Consequently, not even the fiercest prospects of their pack of repudiators or other similarly-minded halberdiers can counteract the growing “Uncle Sam” effect on Cuban society, since they are barred from wearing the Cuban national flag as a way to counteract those involuntary “traitorous” ones, who, without hiding it, continue to publicly display their admiration for the crème de la crème of evil capitalism, which, it was taken for granted, had been banished definitively from Cuba since 1959.
Personally, and begging the pardon of the more ardent and sincere patriots of fetishistic spirit, I am not tempted to worship symbols, whether from my own country or from others. Even less would I think to wear a flag, although those who do so – with the vocation of flagpoles – does not affect me. It is their right. But, strictly speaking, the flag is nothing more than a rag that many years ago someone designed and chose to represent us all and that, ultimately, has been used with the same zeal and passion for the best as for the worst causes, also supposedly “of everyone.” Ergo, I’m not excited about the flags, but nor do I feel myself to be any less Cuban than anybody else.
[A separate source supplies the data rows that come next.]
Calculated properties

When aluminum tantalate (AlTaO4) [I-4m2] is calculated with HSE, the calculated E_g is 3.7 eV.
We ran r2SCAN+rVV10 on ScInGa2O6 [R3] (+4.5% shear, axes [1-100] and [11-20]) and found that its calculated E_g is 3.4 eV.
When α-zirconium (-1.5% equibiaxial strain in (10-10)) is calculated with GGA-PBE, the calculated E_g is 0.0 eV. As measured, unstrained Zr (hexagonal, P63/mmc) has a band gap of 0 eV (a metal, no gap).
We ran GGA-PBEsol on Cs4PbCl6 [R-3c] (-2.4% equibiaxial strain in (11-20)) and found that its calculated E_g is 4.1 eV. In the lab, unstrained Cs4PbCl6 (R-3c) shows an optical gap of 4.37 eV (optical absorption).
When NbTe [P-3m1] is calculated with HSE, the calculated E_g is 0.0 eV.
We ran GGA-PBEsol on Mo2Re [Fmmm] (-2% equibiaxial strain in (001)) and found that its calculated E_g is 0.0 eV. In the lab, unstrained Mo2Re (phase not stated) shows a band gap of 0 eV (a metal, no gap).
We ran r²SCAN on YGa5N6 [Cm] and found that its calculated E_g is 2.1 eV.
We ran vdW-DF on LaNiInGa [Cmmm] and found that its calculated E_g is 0.0 eV.
We ran HSE on an ultrathin sheet of ordered Cd0.5Zn0.5Cl2 and found that its calculated E_g is 5.5 eV.
We ran GGA-PBEsol on HfW2CN2 [P3m1] (under 6 GPa) and found that its calculated E_g is 0.0 eV.
When Mn3Co3Sn2 [Amm2] is calculated with GGA-PBEsol, the calculated E_g is 0.0 eV.
We ran PBE+SOC on rutile hafnia and found that its calculated E_g is 3.9 eV. Measurements on HfO2 (monoclinic, P21/c) find a band gap of 6.0 eV (approximate).
When In2Ga2S3Se [P3m1] ((0001) biaxial strain, ε_∥ = +1.5%, ε_⊥ = 0) is calculated with HSE06@PBE, the calculated E_g is 1.3 eV.
We ran HSEsol on wurtzite magnesium selenide [P63mc] and found that its calculated E_g is 3.5 eV. In experiments on MgSe (zinc blende, F-43m), the band gap is 4.05 eV (300 K).
We ran HSE06@PBE on ordered Ge0.25Si0.75C [P3m1] (under 20 GPa) and found that its calculated E_g is 2.0 eV.
When ScYAl2O6 [R32] (at 4.5 GPa) is calculated with LDA, the calculated E_g is 4.0 eV.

Nevertheless, a flag, as a symbol of something, evidences the feelings of the individuals who carry it towards that “something.” That, in the case of the American flag in Cuba, symbolizes exactly the paradigm of life of the Cubans who exhibit it. An aspiration on a national scale. So, for those who want to know what Cubans really think about the US, do not look for the statements published in the official press or the boring speeches at events: go to the beach. There, relaxing by the sea, sheltered by a good umbrella and perhaps savoring a cold beer that protects them from the strong tropical heat, they will see, parading before their eyes, the mute response of the Cuban people to the Empire that attacks them.